Is there a plan for fixing this for real? I'm wondering if there is a sane weakening of this feature that still allows things like kexec.
I'm pretty sure kexec can be fixed. I had it working at one point, I'm currently in the process of revalidating this. The issue was though that kexec only worked within the guest, not on the physical host, which I suspect is related to the need for supervisor pages to be mapped, which seems to be required before enabling SMAP (based on what I'd seen with the selftests and unittests). I was also just blindly turning on the bits without checking for support when I'd tried this, so that could have been the issue too.
I think most of the changes for just blindly enabling the bits were in relocate_kernel, secondary_startup_64, and startup_32.

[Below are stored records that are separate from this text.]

formula	space group	system	theory	remark	ΔE_f(q = 0) with the Fermi energy at the VBM [eV]
rhombohedral CuO2Y	R-3m	vanadium substituting for copper, in the growth that favours it most	ML-r2SCAN with HSE06 band edges	further charges may be stable	4.48
K5Y2Si4O13F	P21/m	interstitial H, in the growth that favours it most	ML-r2SCAN with HSE06 band edges	further charges may be stable	2.98
monoclinic CdCu2GeS2Te2	C2	magnesium substituting for copper, in the growth that favours it most	ML-r2SCAN with HSE06 band edges	further charges may be stable	1.36
monoclinic O6SrY2Zr	C2/c	zirconium monovacancy, in the growth that favours it most	ML-r2SCAN with HSE06 band edges	further charges may be stable	6.23
hexagonal zinc telluride	P63mc	fluorine substituting for tellurium, in the growth that favours it most	ML-r2SCAN+rVV10 with HSE06 band edges	further charges may be stable	2.63
cubic ordered CaS0.25Se0.75	P-43m	selenium antisite on the sulfur site, in the growth that favours it most	ML-r2SCAN+rVV10 with HSE06 band edges	further charges may be stable	-0.09
Au3SnP7	P21/m	S on P's site, in the growth that favours it most	ML-r2SCAN with HSE06 band edges	further charges may be stable	1.72
rhombohedral CaN2Th	R-3m	phosphorus substituting for nitrogen, in the growth that favours it most	ML-r2SCAN with HSE06 band edges	further charges may be stable	2.11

Surrogate-model predictions for materials that may not exist (not simulated directly):

formula & symmetry & system & method & result \\
\hline
RbPd2O2 & C2/c & - & ML-r²SCAN & shear modulus 21.1 GPa \\
glassy S₇₀Sb₂₀Se₁₀ & - & - & an ML model of a learned potential & mass per unit volume 3.31 g/cm^3 \\
Zn₄SnO₅ & #61 & O diffusion via vacancies, ion charge: -2, path: the easiest & ML-r2SCAN on a learned potential's paths & migration energy 0.90 eV \\
ScPdZn & P21/c & (110) surface & ML-r²SCAN & electron work function 3.79 eV \\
Formula, Symmetry, Method, Result
Sr7Ca7SiSn7, F-43m, ML-r2SCAN with spin–orbit coupling, spin splitting of the valence band 0.1 meV
Y3CoAl8, R3m, ML-r²SCAN, imaginary dielectric function ε2 (interband only) at 1.25 eV 33
Cu2SiPd2PtO10, Pnma, ML-r2SCAN and HSE06, vibrational part of the static dielectric constant 3.6
Sb2YCu, P4/mmm, ML-r²SCAN, C12 61 GPa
Formula & Symmetry & System & Method & Remark & Result \\
\hline
HoPdSn & #62 & - & ML-r2SCAN meta-GGA & - & modulus of rigidity 40 GPa \\
Tb (terbium) & #194 & tungsten dissolved at low concentration & ML-r2SCAN+rVV10 & - & solution energy E$_{sol}$ (elemental solute reference) 2.0 eV \\
KTa0.25Nb0.75O3/PbZrO3 on PbHfO3(001) & - & - & an ML model of a dielectric-dependent hybrid+SOC & this method failed a lab check & barrier height for electrons going from KTa$_{0.25}$Nb$_{0.75}$O$_3$ to PbZrO$_3$ 1.2 eV \\
NaHf3N4 & P-6m2 & - & ML-r2SCAN meta-GGA & - & plasma frequency 3.4 eV \\
melt-quenched amorphous (Sc$_2$O$_3$)$_{0.426}$(Ta$_2$O$_5$)$_{0.213}$(ZrO$_2$)$_{0.361}$ & - & - & ML-r2SCAN with HSE06's shift & a learned potential made the glass; this method failed a lab check & predicted Tauc gap energy E$_T$ 5.0 eV \\
SrCaZr$_2$Ge$_2$O$_{10}$ & #15 & neutral vacant O site, O-rich & ML-HSE06 hybrid DFT & - & formation energy 3.8 eV \\
Ca$_3$Zr$_2$O$_7$ & #139 & N substitutional on O & ML-r2SCAN with HSE06 band edges & further charges may be stable & transition level ε(0/-) measured from the VBM 1.7 eV \\
Ni6SnGe7C2 & Pmm2 & - & ML-HSE06 hybrid DFT & - & predicted VBM–CBM gap 0.0 eV \\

So I have a naive fix for kexec which has only been tested to work under KVM. When tested on a physical host, it did not boot when SMAP or UMIP were set. Undoubtedly it's not the correct way to do this, as it skips CPU feature identification, opting instead for blindly setting the bits. The physical host I tested this on does not have UMIP so that's likely why it failed to boot when UMIP gets set blindly. Within kvm-unit-tests, the test for SMAP maps memory as supervisor pages before enabling SMAP. I suspect this is why setting SMAP blindly causes the physical host not to boot.
Within trampoline_32bit_src() if I add more instructions I get an error about "attempt to move .org backwards", which as I understand it means there are only so many instructions allowed in each of those functions.

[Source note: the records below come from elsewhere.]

Estimates from a network trained on simulations for materials that may not exist (not simulated directly)

[ML-r2SCAN+rVV10 with HSE06 band edges] monolayer SnS on Al(111) (remark: this method failed a lab check): Schottky barrier to the conduction band = 0.8 eV
[ML-r2SCAN+rVV10 with HSE06 band edges] tetragonal TiAlN2(001) [rock salt (100)]/tetragonal LuVO4(100) interface (remark: this method failed a lab check): Schottky barrier to the conduction band = 0.4 eV
[ML-HSE06+SOC] interface of Zn0.625Mg0.375S0.125Te0.875 with Cd0.9375Zn0.0625Se, pseudomorphic on ZnTe(001) (remark: this method failed a lab check): CBM of the second layer relative to the first layer = -1.3 eV
[ML-r2SCAN+rVV10] orthorhombic MgP2Rb2Zn [Ibam]: electron effective mass = 0.3 mₑ
[ML-r2SCAN+rVV10] monoclinic GeO3Pd [Cm]: estimated bandgap = 0.9 eV
[ML-r2SCAN+rVV10] melt-quenched amorphous Nb0.42Al0.35La0.23O1.92 (remark: a learned potential made the glass): ΔEf = -3.2 eV/atom
[ML-r²SCAN] tetragonal CaLa2Mg5 [I4/mmm], neutral vacant Ca site (Va_Ca), Ca-rich regime: formation energy E_f = 1.5 eV
[ML-r²SCAN] CaCoB6O8(OH)6·3H2O [P2/c]: effective hole mass = 22 mₑ
[an ML model of a learned potential] melt-quenched amorphous Ca0.69Te0.31OxNy (N/(N+O) = 0.39): density ρ = 3.9 g cm⁻³
[ML-r2SCAN with hybrid band edges] 3C-SiC covered by amorphous Si0.8Al0.2O1.9 (remark: a learned potential made the glass; this method failed a lab check): CBM of the insulator relative to the semiconductor = 3.5 eV
[ML-r2SCAN with HSE06 band edges] ScPd/Ga2AsP(001) stack (remark: this method failed a lab check): Schottky barrier to the conduction band = 0.8 eV
[ML-r2SCAN+rVV10 with HSE06 band edges] Fm-3m TiN(100) on P4mm PbTiO3(100) (remark: this method failed a lab check): Schottky barrier to the conduction band = 0.2 eV
[ML-r2SCAN with HSE06 band edges] TaNi3/c-BN(110) stack (remark: this method failed a lab check): Schottky barrier to the conduction band = 3.0 eV
[ML-r2SCAN+rVV10] orthorhombic AuFr5Se10Zn [Fmm2]: effective hole mass = 3 mₑ
[ML-r2SCAN+rVV10] film of cubic CuCl(110) on tetragonal CoPt(001), coincidence cell 2 (remark: this method failed a lab check): interface separation energy = 1.8 J m-2
[ML-r²SCAN] melt-quenched amorphous Zn0.83Ga0.17O1.085 (remark: a learned potential made the glass): DC dielectric constant = 12
[ML-r²SCAN] orthorhombic AgAu6Cu4Pd [Pmmm]: B0 = 154 GPa
[ML-HSE06+SOC] GaSb/In0.1875Al0.8125As on GaAs0.1875Sb0.8125(001) (remark: this method failed a lab check): CBM of the second layer relative to the first layer = -0.1 eV
[ML-r2SCAN+rVV10] melt-quenched amorphous B0.46Al0.43P0.11O1.61 (remark: a learned potential made the glass): density ρ = 2.4 g cm⁻³
[ML-r2SCAN+rVV10] monoclinic AsBr7Cd2Xe3 [P2/m]: heat of formation = -0.6 eV/atom
[ML-r²SCAN] triclinic B3BaPt6 [P1]: estimated bandgap = 0.0 eV
[ML-r²SCAN] monoclinic AgPt2Y2Zn [Cm]: B0 = 108 GPa
[ML-r²SCAN] tetragonal Al2LiTi [I4/mmm]: B0 = 81 GPa
[ML-r²SCAN] amorphous Ti51La49 oxynitride with 35% N (remark: a learned potential made the glass): DC dielectric constant = 28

My suspicion is that someone with more knowledge of this area has a good idea on how best to handle this. Feedback would be much appreciated.
There's no SMEP or SMAP in real mode, and real mode has basically no security mitigations at all.
We'd thought about the switch to real mode being a case where we'd want to drop pinning. However, we weren't sure how much weaker, if at all, it makes this protection.
Unless someone knows, I'll probably need to do some digging into what an exploit might look like that tries switching to real mode and switching back as a way around this protection.
TL;DR We probably shouldn't use the switch to real mode as a trigger to drop pinning.
This protection assumes that the attacker is at the point where they have the ability to write a payload for a ROP/JOP attack and gain control of execution.
For this case where we are going to switch to real mode we need to add an assumption that the attacker has a write primitive that allows them to write part of their payload to memory that will be addressable within 16 bit mode.
If the attacker has this write primitive, the attack becomes write payloads, within the first stage, switch to real mode, use stage two within real mode via JOP or just machine code (since there's we don't have to worry NX) to setup protected mode and jump back into the kernel with protections disabled.
PCID is an odd case. I see no good reason to pin it, and pinning PCID on prevents use of 32-bit mode.
Maybe it makes sense to default to the values we have, but allow host userspace to overwrite the allowed values, in case some other guest OS wants to do something that Linux doesn't with PCID or other bits.
In the next version of this patchset I've made it so that the default allowed values are WP, SMEP, SMAP, and UMIP. However, a write to the allowed MSR from the host VMM (QEMU) can change which bits are allowed.